One simple and popular matrix coarsening algorithm is the Agglomerative Method. the basic assumption in agglomerative multigrid is the homogeneity of the smooth error distribution within the agglomeration stencil. The result of the application of this agglomeration strategy is that every fine level equation will have a representation on a coarse level and moreover, coarse level corrections will be constant within a given interpolation stencil. Homogeneous smooth error distribution assumption is correct only in a very special cases of strongly elliptic problems with constant coefficients discretized on uniform grids. In practical application this assumption is rarely met and an Algebraic Multigrid solver that uses this agglomeration strategy can easily fail to converge. The attraction of this agglomeration strategy is in its simplicity and computational efficiency since prolongation and restriction operators are known a priori thus reducing the overall number of operations per multigrid cycle resulting in a very fast algorithm. This agglomeration strategy is effective if the discretization method produces linear system of equation whose matrix has M-matrix properties. In that case, simple scaling of corrections based on variational considerations can substantially improve performance of the multigrid solver. However, if the underlying matrix violates M-matrix properties, the assumption of homogeneous smooth error distribution within a stencil is not applicable and agglomeration strategy that closely follows smooth error distribution is more effective.This, of course, comes at increased computational time and larger memory usage.

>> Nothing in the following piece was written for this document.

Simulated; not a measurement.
{"formula": "CuWO4", "space_group": "P-1", "property": "effective masses", "method": {"name": "r²SCAN without spin–orbit coupling or phonons, as the bare bands' conductivity masses, averaged over each edge's carriers at 300 K", "program": "The DFT code and BoltzTraP2 26.3.1", "known_error": "We have no test on magnets or on bands as narrow as its electrons' and holes', whose masses depend strongly on the functional, and whose real carriers often hop as small polarons."}, "notes": ["A carrier's mass is the harmonic mean over directions.", "The distance to the next band is the least at one k-point, among the states within 0.1 eV of the edge.", "The moments are held in their order, which a real crystal may have lost at 300 K. Another order, even of nearly the same energy, can halve or double a heavy mass.", "Values are capped at 50 mₑ. A heavier mass is only rough, and the interpolation's noise can make it far too light.", "The remaining notes are on the crystal's structure and ground state.", "A crystal with this formula and space group has been made, but this one began from another, predicted structure, and needn't have the same arrangement of atoms.", "r²SCAN can choose the wrong magnetic order, or give one to a crystal that really has none."], "caution": "Some of these results are doubtful; see the notes after them.", "structure": {"cell": {"a": 4.912, "b": 5.89, "c": 6.534, "alpha": 74.04, "beta": 91.72, "gamma": 70.98}, "sites": [["Cu", "2i", 0.1516, 0.2895, 0.1913], ["W", "2i", 0.3284, 0.3462, 0.6414], ["O", "2i", 0.0522, 0.2828, 0.4793], ["O", "2i", 0.1513, 0.3783, 0.8838], ["O", "2i", 0.4145, 0.957, 0.2545], ["O", "2i", 0.4515, 0.4478, 0.3432]], "relaxed_in": "r²SCAN", "starting_structure": "a calculated one from the Alexandria database"}, "values": {"electron_mass_mₑ": 21, "electron_masses_by_direction_mₑ": {"at 16° from [1−10]": 11, "along c": 30, "at 12° from [110]": "over 50"}, "electron_density_of_states_mass_mₑ": 17, "effective_density_of_conduction_states_at_300_K_per_cm3": 1.7e+21, "distance_to_the_next_conduction_band_of_its_spin_eV": 0.0, "hole_mass_mₑ": 7.4, "hole_masses_by_direction_mₑ": {"at 3° from c": 3.7, "at 20° from [1−10]": 12, "at 13° from [110]": 19}, "hole_density_of_states_mass_mₑ": 8.7, "effective_density_of_valence_states_at_300_K_per_cm3": 6.4e+20, "distance_to_the_next_valence_band_of_its_spin_eV": 0.0}, "ground_state": {"method": "r²SCAN", "program": "dft", "energy_above_hull_meV_per_atom": 45, "magnetic_order": "antiferromagnetic"}, "notes_on_the_results": {"notes": ["Electrons: 11.0 mₑ at 16° from [1−10], 29.8 along c and 64 at 12° from [110], with a harmonic mean of 21.4. Their density-of-states mass, with all bands and valleys, is 16.5 mₑ. At the edge's own wavevector, the next band of its spin lies 0.11 eV higher. Among the states within 0.1 eV of the edge, that vertical distance falls to zero.", "The gap of these bands, 1.67 eV, is well under HSE06's, 3.91, but HSE06 can overstate the gaps of such compounds, so either may be the nearer.", "The magnetic cell is twice as large as the crystal's primitive cell. That folds the bands, so the next band can be the same one, brought from another wavevector.", "The interpolation failed our checks on a uniform k-mesh of 180 points, so these masses are from one of 432, with any finer points near the band edges.", "The remaining notes are on the crystal's structure and ground state.", "Another structure of this formula, a measured one (COD 2101692) in space group P-1 too but with its atoms arranged differently, lies 40 meV per atom below the crystal.", "Without a U, the gap in r²SCAN of a compound with moments on an open d shell can be several times too narrow."]}, "run_times": {"this_property": ["r²SCAN single point with band energies, 14 runs (24 atoms, 144 k-points, spin-polarised): from 26 s (bands at 1 k-point) to 95 s (bands at 320 k-points) on 16 vCPUs (AMD EPYC), summing to 17 min.", "BoltzTraP2, band interpolation and Boltzmann transport (24 atoms, 14 bands, 425 irreducible k-points): 11 s on 4 vCPUs (Intel Xeon).", "BoltzTraP2, band interpolation and Boltzmann transport (24 atoms, 14 bands, 1,768 irreducible k-points): 29 s on 32 vCPUs (Intel Xeon).", "Together these used 4.7 vCPU-hours."]}}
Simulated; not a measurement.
{"formula": "MgZrMo", "space_group": "P4/nmm", "property": "optical response and colour of a metal", "method": {"name": "r²SCAN", "program": "dft", "known_error": "In our tests on 21 metals, its reflectance near 633 nm missed the measured one by 4 percentage points in the median, but by 19 to 28 in copper, TiN and AuAl₂, and in an earlier test by 38 in VN."}, "notes": ["The spectrum is that of independent particles, without local fields or spin–orbit coupling. The free electrons' damping isn't calculated, but taken as 0.1 eV. The transitions between bands are smeared by 0.1 eV, and their lifetimes, which would smooth peaks and dips, are left out.", "A reflectance is a flat surface's at normal incidence, and the colour is that of its mirror reflection in daylight. They and ε are means over polarisations. The film is free-standing and has that mean ε, and the sunlight is AM1.5G. The sphere is far smaller than the wavelength, and a value for a range is a mean over photon energy. The dip is the lowest clear local minimum from 390 to 750 nm, and its place is only rough.", "The lowest plasmon is taken as the first energy at which ε₁ rises through zero with an ε₂ under 2, or under 5 if that zero is sharp. The strongest peak of energy loss can lie far higher. Over 8 eV ε₁ often grazes zero, so the plasmon can be many eV wide, and another zero could have counted. Its energy hasn't been tested against measurement."], "values": {"unscreened_plasma_energy_of_free_electrons_eV": 4.59, "least_unscreened_plasma_energy_over_polarisations_eV": 2.71, "polarisation_of_plasmon_and_onset": "across c", "lowest_plasmon_eV": 11.89, "interband_onset_eV": null, "reflectance_percent": {"450 nm": 59, "550 nm": 58, "633 nm": 55, "650 nm": 55}, "permittivity_at_633_nm": {"ε1": 0.9, "ε2": 23}, "dip_in_reflectance": {"wavelength_nm": 670, "reflectance_percent": 55}, "interband_ε2": {"0.5 eV": 71, "0.75 eV": 51, "1 eV": 48, "1.25 eV": 43, "1.5 eV": 26, "2 eV": 23, "3 eV": 19, "5 eV": 7.9}, "colour_CIELAB": {"L*": 80, "a*": -1, "b*": -1, "C*": 2}, "sunlight_absorbed_by_an_opaque_piece_percent": 36, "daylight_through_a_10_nm_film_percent": 18, "width_of_hyperbolic_range_eV": 0.0, "absorption_of_a_small_sphere_in_water_um2_per_um3": {"400 to 700 nm": 12, "700 to 1350 nm": 4.5}, "mean_interband_ε2_from_800_to_2500_nm": 45}, "structure": {"origin_choice": 2, "cell": {"a": 3.185, "c": 11.99}, "sites": [["Mg", "2c", 0.25, 0.25, 0.0896], ["Zr", "2c", 0.25, 0.25, 0.7152], ["Mo", "2c", 0.25, 0.25, 0.4403]], "relaxed_in": "r²SCAN", "starting_structure": "a calculated one from the Alexandria database"}, "ground_state": {"method": "r²SCAN", "program": "dft", "energy_above_hull_meV_per_atom": 82, "magnetic_order": "none"}, "notes_on_the_results": {"notes": ["The free electrons' plasma energy is 4.59 eV (5.3 across c and 2.7 along c). The plasmon is given for light polarised across c, where the crystal conducts best. That polarisation's ε₁ first rises through zero at 1.80 eV, but with an ε₂ of 20 that is too damped to count as a plasmon. The lowest zero that is sharp, or has little loss, is the plasmon at 11.89 eV.", "For light polarised across c, the ε₂ of the transitions between bands is already over 1 at 0.3 eV, the lowest energy that is looked at, so no onset is given. A clear window, in which it stays under 1 just above the plasmon, is looked for only where the plasmon lies under 5 eV.", "At 633 nm, by axis, ε is 1.6 + 24i across c and −0.46 + 21i along c.", "The absorption of a small sphere of it in water has no strong, clear peak between 0.5 and 5 eV, but rises to 59 μm² per μm³ by 5 eV. The sphere's plasmon needs ε₁ near −3.5 and a small ε₂.", "From 0.31 eV to 1.18 eV, ε₁ is negative for one polarisation and positive for another, and that is the widest of several such stretches. But to count as hyperbolic it has to be larger in size than ε₂ in both, and no such range is 0.05 eV wide. Within that stretch it comes nearest at 0.58 eV, where ε is −84 + 69i across c and 36 + 66i along c."]}, "run_times": {"this_property": ["r²SCAN single point with independent-particle optics (6 atoms, 484 k-points, 242-point k-mesh for the optics, 94 bands, k·p interpolation between the k-points): 48 s on 4 vCPUs (AMD EPYC)."]}}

One solution to this problem is to use Agglomerative Algebraic Multigrid Solver as a preconditioner to Krylov subspace methods. This approach allows for flexibility of the selection of the most appropriate Krylov subspace solver that fits the needs of the problem at hand and significant performance gain results from the proper choice of the solver and preconditioner. However, often the spectrum of the iteration matrix may be influenced by the quality of the computational grid and peculiarities of the physical models used in the discretization process thus making the process of selection of the appropriate Krylov subspace method harder. When this is the case, a careful choice of the type of the cycle, smoother and agglomeration stencil for the multigrid preconditioner together with appropriate Krylov subspace solver will strike the right balance between computational cost and efficiency. In principle, these choices are not known a priori and every problem requires some amount of tuning of the solver and preconditioner parameters.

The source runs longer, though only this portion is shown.